Monday, August 20, 2018

New Life

It really is true that two births happen in a delivery room - the birth of a baby and the birth of a mother. The past four months have shown me that becoming a parent is like a new birth in so many ways. Every decision I make during the day and for the long term is precisely focused on what my son needs and what my husband and I will need to parent him well.

My first thought when I wake is that my baby needs me. My last thought before I close my eyes is that I need to be the mom he needs. Even now, knowing he is only an infant, I painstakingly replay the moments of my day when I was too impatient or too distracted and wonder how it affected him. I go over changes I need to make to raise him the way I want to - how I need to be healthier, how I need to be more disciplined, how I need to be more godly, how I need to be more focused and more fun. And, most of all, I spend the moments at night that I used to spend longing for a child in thanking God for this incredible gift.

Because yes, new motherhood is heavy but I don't think it's a burden. It weighs my heart with worry but only because it first overflows my heart with love.
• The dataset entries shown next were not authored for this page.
Estimates, from a fitted model

# ML-estimated atomic volume [Å³]
Rb2TeC4N4Br2 (space group P21/c): 24.0
CoMgC: 11.55
Nd4O3As0.03N1.97 (space group C2/c): 16.55
Ti₂Ba₂Sb₂OF₂: 21.5
F: 15.15
As₂HgSe₄: 25.5
Si₂Cu₆B: 11.63
Bi₃Ca₄: 31.9
Zn₃TaNd₃Ge₂O₁₄: 13.21
Ba3WBr2O5: 21.7
Ag₅RbTe₃: 26.7
TeAsH9C3OF4: 11.44
ScH₁₁Cl₂O₆: 10.69
FeBa₃O₄F: 17.53
LaRbH₂S₂O₉: 13.35
AlEr₂Ge₂: 20.5
NaNdAs₂H₂CO₇ (space group P2₁/c, monoclinic): 12.89
Ba₄HRu₃O₁₂ (space group P6₃mc, hexagonal): 14.04
Pt₂B: 12.77
Zn₄NaP₃: 18.86
Ru₂Zn₂LiC₄N₂O₂₄: 15.62
Os₂Sr: 19.22
Cd₃YbCs₇Se₈S₁₈: 30.6
TaH₅C₃Cl₅O: 16.81
Mg₂LaGe₂ (space group I4/mmm, tetragonal): 22.7
MnH₈B₂F₅: 9.44
ScYbO₃ (space group C2/c, monoclinic): 12.08
Cr₃TlTa₅Se₃S₁₁: 19.52
Ba2LiZn3O6: 14.20
Nb₅P₃: 15.60
PBa₂IO₇: 16.56
BiCo₁₄MnYb₈Sb₁₂: 18.56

My mind thinks differently now but I have no aching to go back to my old thinking. Not for one moment.

When I became a mom for the first time four months ago, I began a new life. Truly new, with all the anxiety and apprehension and anticipation and adventure that newness brings. It's hard now to even remember life before but that is probably because I would rather not. The present is too precious.
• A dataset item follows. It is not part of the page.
| formula | space group | case | method | result |
|---|---|---|---|---|
| titanium containing dissolved strontium at 500 kelvin | - | - | ML-r2SCAN meta-GGA | free energy of segregation to grain boundaries -0.50 eV |
| Sr3Tm2Ge3O12 | Ia-3d, cubic | (110) surface | ML-RPBE | adsorption energy of C by RPBE 3.85 eV |
| CuAlCr4Se8 | P3m1 | - | ML-r²SCAN+rVV10 | bulk modulus 80 GPa |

I keep thinking about what Jesus said, "If you try to save your life, you will lose it. But if you give it up for me, you will surely find it." I know He is referencing something else here, but I think that verse reflects a huge reality in my life. The more I try to hang on to what I think will make me valuable - work performance, attractiveness, a perfectly decorated and clean home, participation in a million activities and ministries, etc. - the more it slips through my hands. But the more I give up my "plan A" plans and embrace a life I once thought I would despise, the more I am connecting with my real self. The self with a super loud laugh, a sagging ponytail, a drool-stained Star Wars T-shirt, and a nerdy obsession with rhymes and awkward dance moves.
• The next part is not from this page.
amorphous ZrO2 with a crystalline LaAlC2 overlayer by ML-r²SCAN (remark: a learned potential made the glass) → work of separation W_sep without relaxation 3.0 J/m²
amorphous HfSiO4 with a Zn3W overlayer by ML-r²SCAN (remark: a learned potential made the glass) → work of separation W_sep without relaxation 0.6 J/m²
amorphous SiO2 with an Ag3Pt overlayer by ML-r²SCAN (remark: a learned potential made the glass) → work of separation W_sep without relaxation 0.2 J/m²
largely disordered Ba3Ir on amorphous ZrO2 by ML-r²SCAN (remark: a learned potential made the glass) → work of separation W_sep without relaxation 3.0 J/m²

Spending my days and weeks with this tiny human who depends on me and loves me just because I'm his mama has given me a new perspective on freedom.

To me, freedom isn't the chance to do what I want - it's the chance to be who I am. Freedom doesn't have to mean the celebration of independence - it can mean the celebration of interdependence.

In a world where men and women are both pressured to climb the ladder and prove our worth - to make a name for ourselves with education and enterpreneurship - it is easy to forget that many of the people who have shaped our lives and our character the most never climbed, never proved, and never received great recognition for their achievements. While we should all encourage each other to give our best to everything we do, I am learning to remember that the giving of our best doesn't always look the way we think it will.

Tonight as I listen to the rhythmic hum of the dishwasher and the dryer, and as I look at my son sleeping peacefully in his crib, I smile at this new life God has given me. Not just new because of my son's existence. Not just new because I am not working a full-time job anymore. New because I feel a deep sense of belonging here - here in this scarred body, here in this little family, here in this home of clutter and chaos, and here in this sacred moment at the intersection of the journey behind me and the journey ahead of me.

"I sing because I'm happy, I sing because I'm free...His eye is on the sparrow and I know he watches me."